**WHAT IS EXPECTED:** A verbatim copy of all entries is the expected output.

**RECORD EXCERPTS:**
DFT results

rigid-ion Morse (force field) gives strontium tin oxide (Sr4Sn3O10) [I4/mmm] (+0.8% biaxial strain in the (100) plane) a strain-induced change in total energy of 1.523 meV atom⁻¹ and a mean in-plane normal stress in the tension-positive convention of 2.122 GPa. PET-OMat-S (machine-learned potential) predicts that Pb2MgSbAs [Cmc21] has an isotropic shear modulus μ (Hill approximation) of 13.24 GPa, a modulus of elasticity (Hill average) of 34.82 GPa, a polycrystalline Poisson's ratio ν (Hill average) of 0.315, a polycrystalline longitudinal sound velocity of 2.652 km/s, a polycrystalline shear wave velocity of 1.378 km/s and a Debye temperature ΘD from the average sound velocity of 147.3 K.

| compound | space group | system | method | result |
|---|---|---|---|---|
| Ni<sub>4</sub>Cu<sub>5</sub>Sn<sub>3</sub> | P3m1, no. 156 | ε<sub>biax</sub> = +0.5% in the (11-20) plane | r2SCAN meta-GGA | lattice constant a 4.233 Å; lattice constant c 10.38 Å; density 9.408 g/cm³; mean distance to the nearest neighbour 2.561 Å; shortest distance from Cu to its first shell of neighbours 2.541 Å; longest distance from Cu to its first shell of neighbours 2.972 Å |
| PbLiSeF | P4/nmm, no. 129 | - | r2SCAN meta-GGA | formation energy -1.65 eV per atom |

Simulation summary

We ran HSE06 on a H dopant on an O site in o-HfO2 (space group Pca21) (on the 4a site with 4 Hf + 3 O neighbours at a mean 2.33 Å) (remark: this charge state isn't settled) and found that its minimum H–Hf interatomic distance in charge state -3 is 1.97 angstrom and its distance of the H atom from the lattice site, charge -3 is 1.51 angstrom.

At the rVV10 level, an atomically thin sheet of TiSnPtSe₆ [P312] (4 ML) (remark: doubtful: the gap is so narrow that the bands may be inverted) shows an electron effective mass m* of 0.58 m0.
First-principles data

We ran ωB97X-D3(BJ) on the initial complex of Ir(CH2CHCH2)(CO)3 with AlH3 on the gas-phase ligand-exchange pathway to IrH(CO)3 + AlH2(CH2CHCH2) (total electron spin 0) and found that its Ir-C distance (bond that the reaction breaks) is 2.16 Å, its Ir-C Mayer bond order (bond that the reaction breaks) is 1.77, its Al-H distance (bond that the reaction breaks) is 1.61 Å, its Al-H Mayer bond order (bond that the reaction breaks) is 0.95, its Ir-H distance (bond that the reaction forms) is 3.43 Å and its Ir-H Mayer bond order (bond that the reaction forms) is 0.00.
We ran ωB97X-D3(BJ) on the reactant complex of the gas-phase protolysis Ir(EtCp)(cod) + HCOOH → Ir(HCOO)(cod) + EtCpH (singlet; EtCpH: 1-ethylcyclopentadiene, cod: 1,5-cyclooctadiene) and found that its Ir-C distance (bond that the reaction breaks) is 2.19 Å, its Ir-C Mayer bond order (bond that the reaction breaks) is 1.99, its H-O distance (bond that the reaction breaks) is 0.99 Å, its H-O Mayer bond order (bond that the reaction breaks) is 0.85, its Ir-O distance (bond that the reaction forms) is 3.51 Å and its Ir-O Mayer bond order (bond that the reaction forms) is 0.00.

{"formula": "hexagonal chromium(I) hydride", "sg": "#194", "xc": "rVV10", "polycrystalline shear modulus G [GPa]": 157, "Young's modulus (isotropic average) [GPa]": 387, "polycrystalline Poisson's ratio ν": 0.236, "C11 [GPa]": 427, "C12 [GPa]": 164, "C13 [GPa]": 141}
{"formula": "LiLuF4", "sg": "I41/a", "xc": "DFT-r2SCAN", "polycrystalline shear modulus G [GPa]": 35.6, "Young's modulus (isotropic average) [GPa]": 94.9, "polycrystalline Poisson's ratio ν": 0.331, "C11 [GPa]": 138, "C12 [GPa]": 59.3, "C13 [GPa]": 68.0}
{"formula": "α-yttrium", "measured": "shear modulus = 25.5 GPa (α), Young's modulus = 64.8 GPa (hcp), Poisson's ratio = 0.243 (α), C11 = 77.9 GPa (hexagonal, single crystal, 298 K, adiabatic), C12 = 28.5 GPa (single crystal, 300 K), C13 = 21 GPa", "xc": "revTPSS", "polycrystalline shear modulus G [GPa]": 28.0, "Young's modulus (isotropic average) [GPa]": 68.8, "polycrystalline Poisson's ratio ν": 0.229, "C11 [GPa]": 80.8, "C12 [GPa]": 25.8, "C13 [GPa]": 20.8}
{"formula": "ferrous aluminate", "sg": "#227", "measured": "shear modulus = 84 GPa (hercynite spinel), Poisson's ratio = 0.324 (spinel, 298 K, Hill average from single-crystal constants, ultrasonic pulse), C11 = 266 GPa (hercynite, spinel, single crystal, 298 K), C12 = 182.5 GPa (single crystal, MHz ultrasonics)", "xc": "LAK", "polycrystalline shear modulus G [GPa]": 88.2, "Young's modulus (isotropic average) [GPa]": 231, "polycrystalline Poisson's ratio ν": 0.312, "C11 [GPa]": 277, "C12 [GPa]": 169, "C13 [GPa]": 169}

**EXPECTED OUTPUT:**
DFT results

rigid-ion Morse (force field) gives strontium tin oxide (Sr4Sn3O10) [I4/mmm] (+0.8% biaxial strain in the (100) plane) a strain-induced change in total energy of 1.523 meV atom⁻¹ and a mean in-plane normal stress in the tension-positive convention of 2.122 GPa. PET-OMat-S (machine-learned potential) predicts that Pb2MgSbAs [Cmc21] has an isotropic shear modulus μ (Hill approximation) of 13.24 GPa, a modulus of elasticity (Hill average) of 34.82 GPa, a polycrystalline Poisson's ratio ν (Hill average) of 0.315, a polycrystalline longitudinal sound velocity of 2.652 km/s, a polycrystalline shear wave velocity of 1.378 km/s and a Debye temperature ΘD from the average sound velocity of 147.3 K.

| compound | space group | system | method | result |
|---|---|---|---|---|
| Ni<sub>4</sub>Cu<sub>5</sub>Sn<sub>3</sub> | P3m1, no. 156 | ε<sub>biax</sub> = +0.5% in the (11-20) plane | r2SCAN meta-GGA | lattice constant a 4.233 Å; lattice constant c 10.38 Å; density 9.408 g/cm³; mean distance to the nearest neighbour 2.561 Å; shortest distance from Cu to its first shell of neighbours 2.541 Å; longest distance from Cu to its first shell of neighbours 2.972 Å |
| PbLiSeF | P4/nmm, no. 129 | - | r2SCAN meta-GGA | formation energy -1.65 eV per atom |

Simulation summary

We ran HSE06 on a H dopant on an O site in o-HfO2 (space group Pca21) (on the 4a site with 4 Hf + 3 O neighbours at a mean 2.33 Å) (remark: this charge state isn't settled) and found that its minimum H–Hf interatomic distance in charge state -3 is 1.97 angstrom and its distance of the H atom from the lattice site, charge -3 is 1.51 angstrom.

At the rVV10 level, an atomically thin sheet of TiSnPtSe₆ [P312] (4 ML) (remark: doubtful: the gap is so narrow that the bands may be inverted) shows an electron effective mass m* of 0.58 m0.
First-principles data

We ran ωB97X-D3(BJ) on the initial complex of Ir(CH2CHCH2)(CO)3 with AlH3 on the gas-phase ligand-exchange pathway to IrH(CO)3 + AlH2(CH2CHCH2) (total electron spin 0) and found that its Ir-C distance (bond that the reaction breaks) is 2.16 Å, its Ir-C Mayer bond order (bond that the reaction breaks) is 1.77, its Al-H distance (bond that the reaction breaks) is 1.61 Å, its Al-H Mayer bond order (bond that the reaction breaks) is 0.95, its Ir-H distance (bond that the reaction forms) is 3.43 Å and its Ir-H Mayer bond order (bond that the reaction forms) is 0.00.
We ran ωB97X-D3(BJ) on the reactant complex of the gas-phase protolysis Ir(EtCp)(cod) + HCOOH → Ir(HCOO)(cod) + EtCpH (singlet; EtCpH: 1-ethylcyclopentadiene, cod: 1,5-cyclooctadiene) and found that its Ir-C distance (bond that the reaction breaks) is 2.19 Å, its Ir-C Mayer bond order (bond that the reaction breaks) is 1.99, its H-O distance (bond that the reaction breaks) is 0.99 Å, its H-O Mayer bond order (bond that the reaction breaks) is 0.85, its Ir-O distance (bond that the reaction forms) is 3.51 Å and its Ir-O Mayer bond order (bond that the reaction forms) is 0.00.

{"formula": "hexagonal chromium(I) hydride", "sg": "#194", "xc": "rVV10", "polycrystalline shear modulus G [GPa]": 157, "Young's modulus (isotropic average) [GPa]": 387, "polycrystalline Poisson's ratio ν": 0.236, "C11 [GPa]": 427, "C12 [GPa]": 164, "C13 [GPa]": 141}
{"formula": "LiLuF4", "sg": "I41/a", "xc": "DFT-r2SCAN", "polycrystalline shear modulus G [GPa]": 35.6, "Young's modulus (isotropic average) [GPa]": 94.9, "polycrystalline Poisson's ratio ν": 0.331, "C11 [GPa]": 138, "C12 [GPa]": 59.3, "C13 [GPa]": 68.0}
{"formula": "α-yttrium", "measured": "shear modulus = 25.5 GPa (α), Young's modulus = 64.8 GPa (hcp), Poisson's ratio = 0.243 (α), C11 = 77.9 GPa (hexagonal, single crystal, 298 K, adiabatic), C12 = 28.5 GPa (single crystal, 300 K), C13 = 21 GPa", "xc": "revTPSS", "polycrystalline shear modulus G [GPa]": 28.0, "Young's modulus (isotropic average) [GPa]": 68.8, "polycrystalline Poisson's ratio ν": 0.229, "C11 [GPa]": 80.8, "C12 [GPa]": 25.8, "C13 [GPa]": 20.8}
{"formula": "ferrous aluminate", "sg": "#227", "measured": "shear modulus = 84 GPa (hercynite spinel), Poisson's ratio = 0.324 (spinel, 298 K, Hill average from single-crystal constants, ultrasonic pulse), C11 = 266 GPa (hercynite, spinel, single crystal, 298 K), C12 = 182.5 GPa (single crystal, MHz ultrasonics)", "xc": "LAK", "polycrystalline shear modulus G [GPa]": 88.2, "Young's modulus (isotropic average) [GPa]": 231, "polycrystalline Poisson's ratio ν": 0.312, "C11 [GPa]": 277, "C12 [GPa]": 169, "C13 [GPa]": 169}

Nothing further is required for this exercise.